**WHAT TO DO**:
- A) In the HoTT reading group thread, list each definition given for A, B and P in the counterexample showing that the goal is unprovable without univalence.
- B) In the HoTT reading group thread, what is \equiv meant to be in Gregory Malecha's goal?
-- PAGE TEXT follows --
[HoTT-reading-group] Isomorphism's & Equality

Mon Feb 10 21:46:45 EST 2014

That's what I figured. The interesting question, is why is it provable? And
given this, it seems that univalence can not be proven within Coq (in
retrospect this makes sense) though now it is less clear to me what a
computational formulation of it will be.

On Mon, Feb 10, 2014 at 9:11 PM, Jason Gross <jasongross9 at gmail.com> wrote:

> With the univalence axiom, your goal is very easy; if you have (H : A ≃ B)
> and ua is the univalence axiom, then you have (ap P (ua H) : P A = P B)
> (and (X = Y -> X -> Y) is an easy path induction).
>
> Without univalence, it's unprovable in general.  Consider A ≡ unit,
> B ≡ unit * unit, and P x ≡ (unit = x).  Then we have unit ≃ unit * unit,
> and we have P unit (by refl), but we don't have P (unit * unit) (which is
> unit = unit * unit), unless we have univalence/propositional extensionality.
>
> However, you can prove it for almost any appropriately concrete type
> family not involving equality (or anything else where the only way to
> construct it is when things are judgmentally equal).  The benefit of having
> computational univalence is that you don't have to do so manually.
>
> -Jason
>
>
> On Mon, Feb 10, 2014 at 8:17 PM, Gregory Malecha <gmalecha at cs.harvard.edu>wrote:
>
>> Hello --
>>
>> I was thinking a little bit more about the proof today, and I'm wondering
>> if the following statement is provable:
>>
>> Goal forall (A B : Type), A \equiv B -> forall (P : Type -> Prop), P A ->
>> P B.
>>
>> (here \equiv is meant to be HoTT equivalence of types)
>>
>> In particular, this gets at the idea that you can not write a proposition
>> that distinguishes two equivalent types, i.e. Type is a setoid and no
>> function in the language can distinguish equivalent values in the setoid.
>>
>> You can also make this stronger using [transport] (or whatever it is
>> called in HoTT):
>>
>> Goal forall (A B : Type) (pf : \equiv A B)
-- PAGE TEXT concluded --
-- DATA follows --
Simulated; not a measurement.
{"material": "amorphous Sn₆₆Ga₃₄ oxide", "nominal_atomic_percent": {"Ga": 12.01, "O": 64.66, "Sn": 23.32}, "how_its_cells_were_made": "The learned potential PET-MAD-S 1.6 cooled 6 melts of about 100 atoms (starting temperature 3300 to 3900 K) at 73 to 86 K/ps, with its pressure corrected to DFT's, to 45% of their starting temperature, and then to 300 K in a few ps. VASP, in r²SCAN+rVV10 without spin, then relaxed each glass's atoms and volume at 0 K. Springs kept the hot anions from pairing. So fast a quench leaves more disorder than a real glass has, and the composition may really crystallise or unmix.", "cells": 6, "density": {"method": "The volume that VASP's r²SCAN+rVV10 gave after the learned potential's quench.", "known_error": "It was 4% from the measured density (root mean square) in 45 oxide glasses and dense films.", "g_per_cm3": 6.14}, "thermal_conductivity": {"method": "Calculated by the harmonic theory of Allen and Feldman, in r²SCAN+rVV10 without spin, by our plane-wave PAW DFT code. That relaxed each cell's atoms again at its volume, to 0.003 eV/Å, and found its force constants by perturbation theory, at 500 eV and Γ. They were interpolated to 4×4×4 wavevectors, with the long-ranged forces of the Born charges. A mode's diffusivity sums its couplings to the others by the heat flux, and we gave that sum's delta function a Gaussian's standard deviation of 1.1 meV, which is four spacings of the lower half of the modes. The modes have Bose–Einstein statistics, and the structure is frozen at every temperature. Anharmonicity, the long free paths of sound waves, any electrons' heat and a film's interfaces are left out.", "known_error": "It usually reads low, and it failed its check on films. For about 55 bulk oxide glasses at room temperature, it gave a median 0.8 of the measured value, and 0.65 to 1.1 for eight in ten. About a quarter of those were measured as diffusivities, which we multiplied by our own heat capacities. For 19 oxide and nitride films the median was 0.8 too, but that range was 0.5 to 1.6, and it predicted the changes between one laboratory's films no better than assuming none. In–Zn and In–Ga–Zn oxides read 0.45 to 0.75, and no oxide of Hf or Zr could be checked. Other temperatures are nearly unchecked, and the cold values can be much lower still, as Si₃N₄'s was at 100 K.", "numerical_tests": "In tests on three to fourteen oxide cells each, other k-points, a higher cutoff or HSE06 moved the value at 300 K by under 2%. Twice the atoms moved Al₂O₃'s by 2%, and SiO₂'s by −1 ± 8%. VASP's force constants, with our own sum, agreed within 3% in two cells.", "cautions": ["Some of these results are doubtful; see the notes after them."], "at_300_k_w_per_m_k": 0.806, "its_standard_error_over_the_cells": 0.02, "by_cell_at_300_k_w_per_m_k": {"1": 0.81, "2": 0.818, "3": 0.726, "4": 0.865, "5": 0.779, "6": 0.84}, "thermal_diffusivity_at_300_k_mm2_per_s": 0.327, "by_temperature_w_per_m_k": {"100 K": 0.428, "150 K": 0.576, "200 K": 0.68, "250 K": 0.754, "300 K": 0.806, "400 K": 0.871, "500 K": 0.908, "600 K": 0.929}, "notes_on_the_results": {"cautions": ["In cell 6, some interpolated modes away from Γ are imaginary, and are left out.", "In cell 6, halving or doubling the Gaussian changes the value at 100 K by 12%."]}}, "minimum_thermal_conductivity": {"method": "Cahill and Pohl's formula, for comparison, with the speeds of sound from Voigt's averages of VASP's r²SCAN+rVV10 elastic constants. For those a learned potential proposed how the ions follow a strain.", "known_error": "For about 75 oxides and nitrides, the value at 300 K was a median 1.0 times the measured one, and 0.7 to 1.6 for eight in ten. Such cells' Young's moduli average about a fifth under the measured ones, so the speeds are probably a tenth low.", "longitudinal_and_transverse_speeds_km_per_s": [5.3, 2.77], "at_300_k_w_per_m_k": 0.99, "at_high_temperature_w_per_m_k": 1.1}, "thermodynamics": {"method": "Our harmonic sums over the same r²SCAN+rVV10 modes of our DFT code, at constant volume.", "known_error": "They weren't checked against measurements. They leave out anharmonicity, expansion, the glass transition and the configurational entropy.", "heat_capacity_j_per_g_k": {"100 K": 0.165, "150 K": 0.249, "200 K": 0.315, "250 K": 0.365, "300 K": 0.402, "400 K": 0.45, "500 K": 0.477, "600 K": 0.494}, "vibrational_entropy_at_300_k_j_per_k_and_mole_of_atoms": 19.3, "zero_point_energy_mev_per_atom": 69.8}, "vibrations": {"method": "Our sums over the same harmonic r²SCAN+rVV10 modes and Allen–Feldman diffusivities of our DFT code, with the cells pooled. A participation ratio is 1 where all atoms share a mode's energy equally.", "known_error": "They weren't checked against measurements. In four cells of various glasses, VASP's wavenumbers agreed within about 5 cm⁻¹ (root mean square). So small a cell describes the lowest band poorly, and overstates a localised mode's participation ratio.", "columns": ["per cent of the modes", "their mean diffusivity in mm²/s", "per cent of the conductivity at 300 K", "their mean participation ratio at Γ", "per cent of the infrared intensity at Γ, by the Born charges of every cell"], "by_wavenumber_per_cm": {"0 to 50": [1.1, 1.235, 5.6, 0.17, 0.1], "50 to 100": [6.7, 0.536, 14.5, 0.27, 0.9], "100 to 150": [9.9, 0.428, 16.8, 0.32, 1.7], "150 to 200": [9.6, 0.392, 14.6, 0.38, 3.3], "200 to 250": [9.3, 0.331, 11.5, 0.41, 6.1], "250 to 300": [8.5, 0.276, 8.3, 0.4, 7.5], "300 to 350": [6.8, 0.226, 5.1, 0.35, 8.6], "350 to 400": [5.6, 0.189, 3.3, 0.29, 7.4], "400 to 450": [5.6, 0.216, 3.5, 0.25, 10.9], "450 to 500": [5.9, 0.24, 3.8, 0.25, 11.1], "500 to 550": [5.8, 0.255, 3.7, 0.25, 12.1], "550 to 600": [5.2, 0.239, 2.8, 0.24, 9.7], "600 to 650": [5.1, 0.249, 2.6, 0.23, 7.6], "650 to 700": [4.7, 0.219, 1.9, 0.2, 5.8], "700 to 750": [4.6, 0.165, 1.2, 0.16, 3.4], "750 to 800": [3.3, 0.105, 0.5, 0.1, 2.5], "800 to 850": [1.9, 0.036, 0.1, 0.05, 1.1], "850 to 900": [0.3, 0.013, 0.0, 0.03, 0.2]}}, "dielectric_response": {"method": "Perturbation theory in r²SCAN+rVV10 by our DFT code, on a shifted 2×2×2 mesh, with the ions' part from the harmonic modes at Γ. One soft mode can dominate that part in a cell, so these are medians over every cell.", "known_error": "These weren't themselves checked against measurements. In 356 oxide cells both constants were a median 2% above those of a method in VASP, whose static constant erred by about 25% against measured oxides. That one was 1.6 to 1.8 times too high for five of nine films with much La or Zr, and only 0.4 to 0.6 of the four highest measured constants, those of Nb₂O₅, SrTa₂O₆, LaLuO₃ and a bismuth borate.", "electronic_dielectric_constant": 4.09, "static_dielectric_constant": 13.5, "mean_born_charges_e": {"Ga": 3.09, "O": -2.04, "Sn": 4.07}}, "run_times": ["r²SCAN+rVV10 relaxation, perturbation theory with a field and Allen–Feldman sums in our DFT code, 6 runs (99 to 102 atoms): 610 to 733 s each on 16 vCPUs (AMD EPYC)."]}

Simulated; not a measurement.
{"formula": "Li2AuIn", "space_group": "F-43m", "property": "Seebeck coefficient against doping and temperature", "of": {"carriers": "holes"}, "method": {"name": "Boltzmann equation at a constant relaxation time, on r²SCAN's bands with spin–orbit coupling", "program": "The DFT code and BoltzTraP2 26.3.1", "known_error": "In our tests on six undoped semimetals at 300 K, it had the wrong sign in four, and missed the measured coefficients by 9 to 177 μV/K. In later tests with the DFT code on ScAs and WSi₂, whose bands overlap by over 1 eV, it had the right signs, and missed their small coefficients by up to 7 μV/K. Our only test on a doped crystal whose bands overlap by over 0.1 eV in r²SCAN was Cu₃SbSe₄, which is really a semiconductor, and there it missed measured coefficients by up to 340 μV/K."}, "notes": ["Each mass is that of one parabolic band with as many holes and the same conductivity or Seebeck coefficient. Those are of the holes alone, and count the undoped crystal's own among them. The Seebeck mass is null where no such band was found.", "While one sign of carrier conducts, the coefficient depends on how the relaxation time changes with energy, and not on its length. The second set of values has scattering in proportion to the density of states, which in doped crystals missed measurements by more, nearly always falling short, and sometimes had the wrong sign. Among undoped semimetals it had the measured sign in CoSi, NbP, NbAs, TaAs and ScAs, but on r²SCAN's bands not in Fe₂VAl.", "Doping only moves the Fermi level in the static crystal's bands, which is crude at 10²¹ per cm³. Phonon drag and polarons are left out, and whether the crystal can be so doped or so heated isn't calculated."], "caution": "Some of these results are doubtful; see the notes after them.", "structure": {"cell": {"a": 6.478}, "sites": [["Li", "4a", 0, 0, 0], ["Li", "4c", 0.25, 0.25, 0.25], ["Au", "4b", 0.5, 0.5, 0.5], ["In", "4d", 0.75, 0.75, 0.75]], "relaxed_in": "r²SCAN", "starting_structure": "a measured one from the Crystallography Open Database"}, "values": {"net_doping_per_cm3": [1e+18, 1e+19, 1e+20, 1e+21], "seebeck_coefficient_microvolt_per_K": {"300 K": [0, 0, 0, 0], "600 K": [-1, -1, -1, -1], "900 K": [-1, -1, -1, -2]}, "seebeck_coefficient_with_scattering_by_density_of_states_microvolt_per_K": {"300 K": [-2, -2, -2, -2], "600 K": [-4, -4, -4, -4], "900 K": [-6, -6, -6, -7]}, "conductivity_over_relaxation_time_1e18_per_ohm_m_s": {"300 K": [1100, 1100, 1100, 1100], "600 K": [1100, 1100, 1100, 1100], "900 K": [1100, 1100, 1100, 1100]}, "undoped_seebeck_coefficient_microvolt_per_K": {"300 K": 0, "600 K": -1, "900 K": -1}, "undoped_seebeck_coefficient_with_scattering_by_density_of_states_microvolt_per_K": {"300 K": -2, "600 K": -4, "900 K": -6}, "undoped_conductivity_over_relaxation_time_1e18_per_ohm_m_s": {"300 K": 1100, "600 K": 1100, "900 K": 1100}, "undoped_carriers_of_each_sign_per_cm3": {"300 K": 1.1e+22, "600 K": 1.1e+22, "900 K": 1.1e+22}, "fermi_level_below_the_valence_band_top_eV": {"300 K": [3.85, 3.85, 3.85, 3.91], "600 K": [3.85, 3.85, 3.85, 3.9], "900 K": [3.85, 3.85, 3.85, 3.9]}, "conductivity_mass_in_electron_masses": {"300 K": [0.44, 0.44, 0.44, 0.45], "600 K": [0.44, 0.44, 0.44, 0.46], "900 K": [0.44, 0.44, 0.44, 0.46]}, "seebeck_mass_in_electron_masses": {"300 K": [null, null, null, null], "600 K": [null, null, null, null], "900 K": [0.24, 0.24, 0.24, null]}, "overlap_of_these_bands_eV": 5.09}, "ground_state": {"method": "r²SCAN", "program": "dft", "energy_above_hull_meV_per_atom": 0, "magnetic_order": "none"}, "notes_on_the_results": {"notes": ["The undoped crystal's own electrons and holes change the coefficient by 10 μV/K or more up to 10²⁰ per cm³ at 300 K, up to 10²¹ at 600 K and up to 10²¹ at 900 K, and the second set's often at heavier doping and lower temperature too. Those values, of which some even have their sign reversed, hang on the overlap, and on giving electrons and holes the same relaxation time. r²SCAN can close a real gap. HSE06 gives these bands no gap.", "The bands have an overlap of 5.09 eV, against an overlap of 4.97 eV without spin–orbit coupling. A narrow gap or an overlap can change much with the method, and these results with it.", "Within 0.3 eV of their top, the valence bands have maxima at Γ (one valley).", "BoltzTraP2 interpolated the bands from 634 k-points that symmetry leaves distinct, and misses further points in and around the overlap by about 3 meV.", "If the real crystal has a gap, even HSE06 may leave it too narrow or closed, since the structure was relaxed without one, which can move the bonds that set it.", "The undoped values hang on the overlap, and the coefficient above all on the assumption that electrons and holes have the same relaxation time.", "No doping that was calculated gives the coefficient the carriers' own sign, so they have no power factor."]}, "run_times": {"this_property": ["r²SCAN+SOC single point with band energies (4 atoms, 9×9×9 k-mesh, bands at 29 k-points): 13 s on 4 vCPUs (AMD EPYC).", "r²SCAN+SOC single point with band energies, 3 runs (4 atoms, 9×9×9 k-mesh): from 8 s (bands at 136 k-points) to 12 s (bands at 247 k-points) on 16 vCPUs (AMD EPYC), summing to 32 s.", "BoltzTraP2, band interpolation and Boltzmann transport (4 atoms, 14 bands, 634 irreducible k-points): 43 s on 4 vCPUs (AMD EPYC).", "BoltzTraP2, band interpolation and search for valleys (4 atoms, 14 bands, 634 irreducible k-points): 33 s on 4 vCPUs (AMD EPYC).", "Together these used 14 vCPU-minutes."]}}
-- DATA concluded --
**RESPONSES BY ITEM NUMBER**:
- A)
A ≡ unit
B ≡ unit * unit
P x ≡ (unit = x)

- B) HoTT equivalence of types.